### EXERCISE REQUIREMENTS
**A.** List every person named in the article on canuggling, including anyone named in the photo caption or credit.
**B.** Using the article on canuggling, answer these questions briefly.
(i) On what day will Aidan Bennett and his teammates perform at the juggling festival?
(ii) At what kind of facility in Buffalo, N.Y., did the training begin?
(iii) After how many yards do the competitors switch places?

### SOURCE EXTRACT
◆ ◆ ◆
Here’s sport with silliness in mind


Aidan Bennett, 12, practices a triangle juggling act with juggling clubs at the City Beach Rotary Bandshell on Monday with his teammates. They will perform Saturday at the juggling festival.
 (Jed Conklin / The Spokesman-Review)

THE TRAINING BEGAN in Buffalo, N.Y., at the neighborhood YMCA pool and the competitors were dead serious. No way was anyone going to beat them in canuggling this year. They would paddle their canoe back and forth across the pool and juggle all day if they had to. They planned to astonish the canuggling world when they reached Coeur d’Alene this summer.

“I realized those people in Buffalo were not being silly about canuggling,” says David Groth. He created the sport with silliness in mind two years ago on Lake Coeur d’Alene. “They were thinking of it as an athletic event.”

Canuggling is the spectator sport offered at the annual Coeur d’Alene Juggling and Unicycle Festival. Teams of three take off from Independence Point in a canoe. Two people paddle at each end while the person in the middle stands and juggles four-inch plastic balls. After 75 yards, the competitors switch places while the canoe floats until each has stood and juggled. The team that crosses the finish line first with the most juggling balls remaining wins.
◆ ◆ ◆
### DATA EXTRACT
Simulation summary

cubic Zn$_{3}$CdSe$_{4}$ (P-43m, cubic) | PBEsol | transverse speed of sound in a polycrystal 2.102 km/s | elastic Debye temperature 244.0 K
B2NP (P-4m2) | PBEsol | transverse speed of sound in a polycrystal 8.092 km/s | elastic Debye temperature 1296 K
Ge2SiC (P-4m2), -2% uniaxial strain along [001] | PBEsol | transverse speed of sound in a polycrystal 3.966 km/s | elastic Debye temperature 517.9 K
ZnTe, +1.6% isotropic strain within the (001) plane | PBEsol | transverse speed of sound in a polycrystal 2.052 km/s | elastic Debye temperature 223.8 K [lab value: ZnTe (F-43m): Debye temperature = 225 K (from low-temperature elastic constants, on a single crystal)]
rhombohedral ZrSc$_{2}$B$_{6}$ (R-3m, rhombohedral) | PET-OMAD-S (machine-learned potential) | transverse speed of sound in a polycrystal 6.459 km/s | elastic Debye temperature 981.6 K
CsK3Br4 (Pm-3m) | PBE | transverse speed of sound in a polycrystal 1.521 km/s | elastic Debye temperature 145.7 K
trigonal AgAlS$_{2}$ (P3m1, trigonal), -0.75% uniaxial strain parallel to [0001] | PBEsol | transverse speed of sound in a polycrystal 2.714 km/s | elastic Debye temperature 346.9 K
tetragonal AlB$_{2}$N$_{2}$P (I-4m2, tetragonal) | PBE | transverse speed of sound in a polycrystal 7.213 km/s | elastic Debye temperature 1119 K
SrGaSiH (P3m1), +2.4% biaxial strain in the (0001) plane | PBEsol | transverse speed of sound in a polycrystal 3.177 km/s | elastic Debye temperature 392.7 K
rhombohedral GaAlN$_{2}$ (R3m, rhombohedral) | PBEsol | transverse speed of sound in a polycrystal 4.849 km/s | elastic Debye temperature 722.7 K
tetragonal RbKCl$_{2}$ (P4/mmm, tetragonal) | PBEsol | transverse speed of sound in a polycrystal 1.920 km/s | elastic Debye temperature 198.7 K [lab value: K0.5Rb0.5Cl (alloy, rock salt, Fm-3m): transverse speed of sound = 1.851 km/s (300 K, Hill average from single-crystal constants, resonance), Debye temperature = 191 K (300 K, from elastic constants, Hill average from single-crystal constants, resonance)]
monoclinic NaLi$_{2}$Y$_{3}$S$_{6}$ (C2/m, monoclinic) | PET-OMAD-S (machine-learned potential) | transverse speed of sound in a polycrystal 2.944 km/s | elastic Debye temperature 354.9 K
cubic Li$_{4}$IBr$_{3}$ (Pm-3m, cubic) | PBEsol | transverse speed of sound in a polycrystal 2.143 km/s | elastic Debye temperature 254.4 K
cubic CoRu$_{3}$Al$_{4}$ (Im-3m, cubic) | PET-OMAD-S (machine-learned potential) | transverse speed of sound in a polycrystal 3.767 km/s | elastic Debye temperature 534.5 K
SrAlSiH (P3m1), -1.5% biaxial strain in the (0001) plane | PBEsol | transverse speed of sound in a polycrystal 3.683 km/s | elastic Debye temperature 462.0 K
rhombohedral Ba$_{2}$SrAl$_{3}$Ge$_{3}$H$_{3}$ (R3, rhombohedral) | PET-OMAD-S (machine-learned potential) | transverse speed of sound in a polycrystal 2.774 km/s | elastic Debye temperature 335.5 K
cubic Be$_{3}$CdTe$_{4}$ (P-43m, cubic) | PBEsol | transverse speed of sound in a polycrystal 2.280 km/s | elastic Debye temperature 258.9 K
hexagonal Hf$_{3}$TiB$_{8}$ (P6/mmm, hexagonal) | LDA | transverse speed of sound in a polycrystal 5.144 km/s | elastic Debye temperature 800.3 K
Be3HgTe4 (P-43m) | PET-OMAD-S (machine-learned potential) | transverse speed of sound in a polycrystal 2.068 km/s | elastic Debye temperature 235.1 K
tetragonal Ti$_{2}$FeRe (P4/mmm, tetragonal) | PET-OMAD-S (machine-learned potential) | transverse speed of sound in a polycrystal 2.781 km/s | elastic Debye temperature 388.1 K
antifluorite Mg$_{2}$Si, +1.6% uniaxial strain parallel to [111] | PBEsol | transverse speed of sound in a polycrystal 4.657 km/s | elastic Debye temperature 551.2 K [lab value: unstrained Mg2Si (Fm-3m): Debye temperature = 398 K]
cubic KLi$_{3}$Br$_{4}$ (Pm-3m, cubic) | PBE | transverse speed of sound in a polycrystal 1.977 km/s | elastic Debye temperature 219.4 K
trigonal CoRh$_{2}$Al$_{3}$ (P-3m1, trigonal) | PBEsol | transverse speed of sound in a polycrystal 3.792 km/s | elastic Debye temperature 540.6 K
trigonal ScAl$_{2}$N$_{3}$ (P3m1, trigonal), +1% uniaxial strain parallel to [0001] | PBEsol | transverse speed of sound in a polycrystal 4.217 km/s | elastic Debye temperature 620.4 K
monoclinic Na$_{3}$Sc$_{2}$InS$_{6}$ (C2/m, monoclinic) | PET-OMAD-S (machine-learned potential) | transverse speed of sound in a polycrystal 3.133 km/s | elastic Debye temperature 380.7 K
tetragonal Cs$_{2}$IBr (P4/mmm, tetragonal) | PBEsol | transverse speed of sound in a polycrystal 1.357 km/s | elastic Debye temperature 128.6 K
wurtzite InSb (P6$_{3}$mc, hexagonal), initially wurtzite | PET-OMAD-S (machine-learned potential) | transverse speed of sound in a polycrystal 1.839 km/s | elastic Debye temperature 188.0 K [lab value: InSb (F-43m): transverse speed of sound = 1.91 km/s (293 K); InSb (zincblende, F-43m): Debye temperature = 200 K (0 K)]
rhombohedral ZrTi$_{2}$B$_{6}$ (R-3m, rhombohedral) | PBE | transverse speed of sound in a polycrystal 6.914 km/s | elastic Debye temperature 1077 K
Ir3Pt (Pm-3m) | PET-OMAD-S (machine-learned potential) | transverse speed of sound in a polycrystal 2.972 km/s | elastic Debye temperature 405.0 K
cubic SnPb$_{3}$Te$_{4}$ (Pm-3m, cubic) | WC | transverse speed of sound in a polycrystal 1.922 km/s | elastic Debye temperature 197.4 K
PdRh (P4/mmm) | PET-OMAD-S (machine-learned potential) | transverse speed of sound in a polycrystal 2.874 km/s | elastic Debye temperature 397.6 K
monoclinic Ta$_{3}$NbP$_{4}$ (C2, monoclinic) | PBE | transverse speed of sound in a polycrystal 3.522 km/s | elastic Debye temperature 462.5 K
◆ ◆ ◆
### ANSWERS IN ORDER
**A.**
- Aidan Bennett
- Jed Conklin
- David Groth

**B.**
(i) Saturday
(ii) The neighborhood YMCA pool
(iii) 75 yards